The crew of space vagabonds who show up and become Ripley 2.0’s allies is well cast with Ron Perlman at his most Neanderthal and the criminally underused Michael Wincott as the space pirate skipper. 

Winona Ryder is along in the thankless role of the android. She’s all emo all the time and the only character in the movie who seems to care for anyone beyond herself. Get it? A robot is more human than the humans! You got that right? Just making sure. Ryder seems genuinely scared of Weaver but I’m going to put that down to acting skills.

And we have Brad Dourif and Dan Hedaya here in a race to see who can chew more scenery. It’s a wonder there weren’t bite marks everywhere.

Well it’s all run and shoot and fight and die and a fine sci-fi monster movie until we get to whatever the hell that hybrid human/alien thing was supposed to be. There’s no way the cast and crew didn’t have trouble keeping a straight face at the idiotic end design of this creature. It’s all pink and rubbery and has a nose! A little, nubby, tilted nose. Oh, and big sad eyes. It’s possibly the dumbest monster design ever and I’m including Philippine kaiju and Roger Corman movies. What the hell were they thinking? There were probably thousands of concept drawing done for this and they picked the worst possible one.

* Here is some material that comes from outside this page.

We ran DFT (PBEsol) on cubic Ba2SnPbO6 in Fm-3m (remark: doubtful: the cell and its end members may not have kept one structure) and found that its mixing energy relative to BaSnO3 and BaPbO3 in the Pm-3m structure is 2.911 meV per atom.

Na2HfI6 (space group R-3, rhombohedral) by PET-OMat-S+D3(BJ) (machine-learned potential) → Voigt–Reuss–Hill shear modulus 7.29 GPa, E_Hill 18.33 GPa, elastic modulus C11 25.65 GPa, elastic modulus C12 9.24 GPa, elastic modulus C13 6.26 GPa, elastic modulus C33 19.72 GPa
Cu8Ti2Pt (space group C2/m, monoclinic) by EAM (force field) → Voigt–Reuss–Hill shear modulus 28.73 GPa, E_Hill 78.74 GPa, max. Γ phonon freq. (computed cell) 316.1 cm^-1, ΔH_mix relative to Cu8Ti3 (C2/m) and Cu8Pt3 (C2/m) 15.90 meV/atom, ν_VRH 0.370, longitudinal wave velocity of the polycrystalline aggregate 3.841 km s⁻¹
SrPd4In (space group F-43m, cubic) by MACE-MPA-0 (machine-learned potential) → Voigt–Reuss–Hill shear modulus 27.52 GPa, E_Hill 74.83 GPa, elastic modulus C11 120.7 GPa, elastic modulus C12 72.83 GPa, elastic modulus C44 30.23 GPa, ν_VRH 0.359
CoNi2RuCu3 (space group Imm2, orthorhombic) by PET-OMat-S (machine-learned potential) → Voigt–Reuss–Hill shear modulus 67.25 GPa, E_Hill 179.2 GPa, max. Γ phonon freq. (computed cell) 259.1 cm^-1, ΔH_mix relative to CoNi3Cu3 (Imm2) and CoRu3Cu3 (Imm2) 58.13 meV/atom, ν_VRH 0.332, longitudinal wave velocity of the polycrystalline aggregate 5.326 km s⁻¹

And the design was key to make the final scenes of the movie work. I mean, the remaining human portion of Ripley’s mind is supposed to bond with this wriggly beastie like a mother to a child. But who could become attached to this thing? I could understand if it was scary looking. But it looked so silly! If there was an Academy Award for not bursting out laughing it has to go to Sigourney for all those close-up shots she shared with the overgrown gummi baby.

As I promised, this movie features a recurring theme from its screenwriter.

The scene where Ripley discovers the room full of aborted clones is remarkably similar to another reveal scene in another Joss Whedon scripted movie.

Remember when Buzz Lightyear discovers that he’s a toy and not a terrible unique one at that? Same scene right?

Well, anyway, that’s my take on the Alien franchise. I might do a future entry dealing with the prequels, crossovers and prequel crossovers. But that would mean watching Prometheus again and I’m not sure that’s a sacrifice I’m willing to make.

                       GAME OVER, MAN!